Following the 2018 Las Vegas shootings, former President Donald Trump directed the Department of Justice to ban the devices, attracting intense protests by the gun community.
Following a directive by the then Acting Attorney General Matthew Whitaker, the ATF classified bump stocks as “machineguns” under the Gun Control Act and the National Firearms Act.
The ATF justified its classification, on grounds that bump stocks “allow a shooter of a semiautomatic firearm to initiate a continuous firing cycle with a single pull of the trigger.” Gun rights activists pointed out that ATF’s explanation was a misinterpretation of bump stocks' functionality.
Device owners had to destroy them or surrender their property to the ATF. About 500, 000 devices became illegal on March 26, 2019, when the law went into effect.
However, three gun rights groups, two bump stock owners, and a potential buyer challenged the ATF’s final rule by filing a motion for a preliminary injunction to stop it from taking effect.
The District Court for the Western District of Michigan at Grand Rapids ruled against them arguing that the “machine gun” classification of the bump stocks was "a permissible interpretation" of § 5845(b) because ATF’s interpretation was entitled to Chevron deference.
“The district court erred by finding that the ATF’s Final Rule, which interpreted the meaning of a machine gun as defined in 26 U.S.C. § 5845(b), was entitled to Chevron deference,” the appellate court reversed the previous ruling.
“And because we find that “single function of the trigger” refers to the mechanical process of the trigger, we further hold that a bump stock cannot be classified as a machinegun because a bump stock does not enable a semiautomatic firearm to fire more than one shot each time the trigger is pulled.”

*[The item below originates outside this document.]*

{"material": "amorphous Al₀.₆Ge₀.₄O₁.₇ on GaN", "family": "amorphous insulators on GaN and silicon carbide", "design": {"channel": "GaN", "host": "Al", "guest": "Ge", "share": 0.4, "nitrogen": 0}, "what": "one periodic stack of amorphous Al₀.₆Ge₀.₄O₁.₇ and GaN(0001), with two interfaces", "formula": "Al28Ga120Ge19H18N120O89", "method": "Quenched from the melt with the learned potential PET-MAD, and partly relaxed in r²SCAN with the channel's inner planes held. The barriers use this stack's line-up, HSE06 edges for the channel, and dielectric-dependent PBE0 edges for the vibrating glass. The channel is two mirrored halves, whose backs are capped with hydrogen and face each other across a gap.", "check_against_measurements": {"summary": "Barriers for holes were compared with 18 photoemission values from three groups, mostly of simple oxides on GaN. A change of insulator within one group's values was 0.63 eV off, against 1.03 eV for predicting no change, but among the metal oxides alone it was hardly better than predicting no change. Barriers for electrons failed the same check (1.6 eV off, no better than no change), and oxynitrides, the interface's own dipole and the other properties are unchecked.", "properties": {"barrier for holes": {"bar": "missed, with an error in a change of 0.63 eV, where 0.5 was allowed and predicting no change gives 1.03", "least_change_taken_as_resolved": "0.65 eV"}}, "failed": {"barrier for electrons": "an error in a change of 1.63 eV, against a bar of 0.50 and 1.60 for predicting no change"}}, "known_limit": "Against 12 measured cases on GaN and SiC, ten of this method's conduction edges were within about 0.8 eV, as often high as low. MgO's was about 3 eV too low, and that of an oxide of Al and Ti 1.5 eV too high. So a change in the barrier for electrons between insulators was no better than predicting none.", "caveats": ["By our own rule, a cell is partly crystallised if its cations' strongest Bragg peak is over half a perfect crystal's. Glassy ones have 0.15 to 0.4 of it, and some lie between.", "The hybrid's gaps of these glasses can miss those of real films by about 2 eV either way. Silica's is 9.9 eV against a measured 8.9 (Afanas'ev and Stesmans, 2000), and MgO's barriers on GaN are 2.3 eV for holes and 0.1 for electrons, against a measured 1.2 and 2.8 (Supardan and colleagues, 2019)."], "against_photoemission": "This very pair wasn't compared. In the check's Al₂O₃ on GaN, the insulator's conduction edge over the channel's valence edge is 0.13 eV above the median of 3 series of measurements (whose values span 0.8 eV), and the barrier for holes is within 0.1 eV of the median of 2 series of measurements (whose values span 0.8 eV). In the check's Al₀.₆₄Ti₀.₃₆O₁.₆₈ on GaN, the insulator's conduction edge over the channel's valence edge is 1.55 eV above one group's measured value, and the barrier for holes is 0.66 eV above one group's measured value. This design may miss by another amount.", "quench_ps": 14.1, "partly_crystallised": false, "strongest_bragg_peak_of_the_cations": 0.165, "barriers_ev": {"electrons": 2.336, "holes": 1.282}, "r2scan_gap_at_one_k_point_ev": 1.338, "largest_force_left_ev_angstrom": 0.063, "structure_from_learned_potential": {"lattice_angstrom": [[9.567, 5.524, 0.0], [-9.567, 5.524, 0.0], [0.0, 0.0, 47.587]], "sites_fractional": [["Ga", 0.0015, 0.5058, 0.5924], ["Ga", 0.1701, 0.8372, 0.5892], ["Ga", 0.0016, 0.0013, 0.5912], ["Ga", 0.1683, 0.3372, 0.5914], ["Ga", 0.333, 0.6691, 0.5881], ["Ga", 0.3305, 0.1667, 0.5868], ["Ga", 0.499, 0.4976, 0.5871], ["Ga", 0.667, 0.8312, 0.5875], ["Ga", 0.5033, 0.0012, 0.5879], ["Ga", 0.6615, 0.3277, 0.5898], ["Ga", 0.8339, 0.6666, 0.5901], ["Ga", 0.8371, 0.1747, 0.589], ["N", 0.1667, 0.6689, 0.5759], ["N", 0.3368, 0.0018, 0.5754], ["N", 0.1645, 0.17, 0.5758], ["N", 0.335, 0.5034, 0.5761], ["N", 0.5018, 0.8342, 0.5753], ["N", 0.4991, 0.3314, 0.5748], ["N", 0.6689, 0.666, 0.5754], ["N", 0.8343, 0.002, 0.5775], ["N", 0.6654, 0.1667, 0.5748], ["N", 0.8304, 0.4966, 0.578], ["N", 0.9999, 0.8318, 0.5765], ["N", 0.0067, 0.3431, 0.5767], ["Ga", 0.1659, 0.6665, 0.5351], ["Ga", 0.3338, 0.9999, 0.5345], ["Ga", 0.1656, 0.1675, 0.5351], ["Ga", 0.3327, 0.4999, 0.535], ["Ga", 0.5001, 0.8334, 0.5344], ["Ga", 0.5004, 0.3328, 0.5343], ["Ga", 0.6675, 0.6665, 0.5346], ["Ga", 0.8343, 0.0009, 0.5356], ["Ga", 0.6665, 0.1669, 0.5345], ["Ga", 0.8334, 0.4993, 0.5359], ["Ga", 0.9999, 0.8332, 0.5354], ["Ga", 0.0018, 0.3357, 0.5357], ["N", 0.0, 0.5, 0.5216], ["N", 0.1667, 0.8333, 0.5216], ["N", 0.0, 0.0, 0.5216], ["N", 0.1667, 0.3333, 0.5216], ["N", 0.3333, 0.6667, 0.5216], ["N", 0.3333, 0.1667, 0.5216], ["N", 0.5, 0.5, 0.5216], ["N", 0.6667, 0.8333, 0.5216], ["N", 0.5, 0.0, 0.5216], ["N", 0.6667, 0.3333, 0.5216], ["N", 0.8333, 0.6667, 0.5216], ["N", 0.8333, 0.1667, 0.5216], ["Ga", 0.0, 0.5, 0.4805], ["Ga", 0.1667, 0.8333, 0.4805], ["Ga", 0.0, 0.0, 0.4805], ["Ga", 0.1667, 0.3333, 0.4805], ["Ga", 0.3333, 0.6667, 0.4805], ["Ga", 0.3333, 0.1667, 0.4805], ["Ga", 0.5, 0.5, 0.4805], ["Ga", 0.6667, 0.8333, 0.4805], ["Ga", 0.5, 0.0, 0.4805], ["Ga", 0.6667, 0.3333, 0.4805], ["Ga", 0.8333, 0.6667, 0.4805], ["Ga", 0.8333, 0.1667, 0.4805], ["N", 0.1667, 0.6667, 0.467], ["N", 0.3333, 1.0, 0.467], ["N", 0.1667, 0.1667, 0.467], ["N", 0.3333, 0.5, 0.467], ["N", 0.5, 0.8333, 0.467], ["N", 0.5, 0.3333, 0.467], ["N", 0.6667, 0.6667, 0.467], ["N", 0.8333, 1.0, 0.467], ["N", 0.6667, 0.1667, 0.467], ["N", 0.8333, 0.5, 0.467], ["N", 0.0, 0.8333, 0.467], ["N", 1.0, 0.3333, 0.467], ["Ga", 0.1667, 0.6667, 0.4259], ["Ga", 0.3333, 1.0, 0.4259], ["Ga", 0.1667, 0.1667, 0.4259], ["Ga", 0.3333, 0.5, 0.4259], ["Ga", 0.5, 0.8333, 0.4259], ["Ga", 0.5, 0.3333, 0.4259], ["Ga", 0.6667, 0.6667, 0.4259], ["Ga", 0.8333, 1.0, 0.4259], ["Ga", 0.6667, 0.1667, 0.4259], ["Ga", 0.8333, 0.5, 0.4259], ["Ga", 0.0, 0.8333, 0.4259], ["Ga", 1.0, 0.3333, 0.4259], ["N", 0.0, 0.5, 0.4124], ["N", 0.1667, 0.8333, 0.4124], ["N", 0.0, 0.0, 0.4124], ["N", 0.1667, 0.3333, 0.4124], ["N", 0.3333, 0.6667, 0.4124], ["N", 0.3333, 0.1667, 0.4124], ["N", 0.5, 0.5, 0.4124], ["N", 0.6667, 0.8333, 0.4124], ["N", 0.5, 0.0, 0.4124], ["N", 0.6667, 0.3333, 0.4124], ["N", 0.8333, 0.6667, 0.4124], ["N", 0.8333, 0.1667, 0.4124], ["Ga", 0.0, 0.5, 0.3713], ["Ga", 0.1667, 0.8333, 0.3713], ["Ga", 0.0, 0.0, 0.3713], ["Ga", 0.1667, 0.3333, 0.3713], ["Ga", 0.3333, 0.6667, 0.3713], ["Ga", 0.3333, 0.1667, 0.3713], ["Ga", 0.5, 0.5, 0.3713], ["Ga", 0.6667, 0.8333, 0.3713], ["Ga", 0.5, 0.0, 0.3713], ["Ga",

Before Acting AG Whitaker’s directive, the ATF had ruled in 2010 that bump stocks could not qualify as machineguns. It seems that the agency could customize its findings to fit the prevailing political climate.
In the previous years, the Supreme Court avoided taking bump stocks challenges among other Second Amendment issues. While the ruling is short of national legalization, it affects four states within the Jurisdiction of the Sixth Court of Appeals.
In November 2020, Houston, Texas U.S. Attorney Ryan K. Patrick withdrew bump stocks-possession charges because the prosecution could not prove beyond reasonable doubt that bump stocks converted a semiautomatic firearm into a machinegun.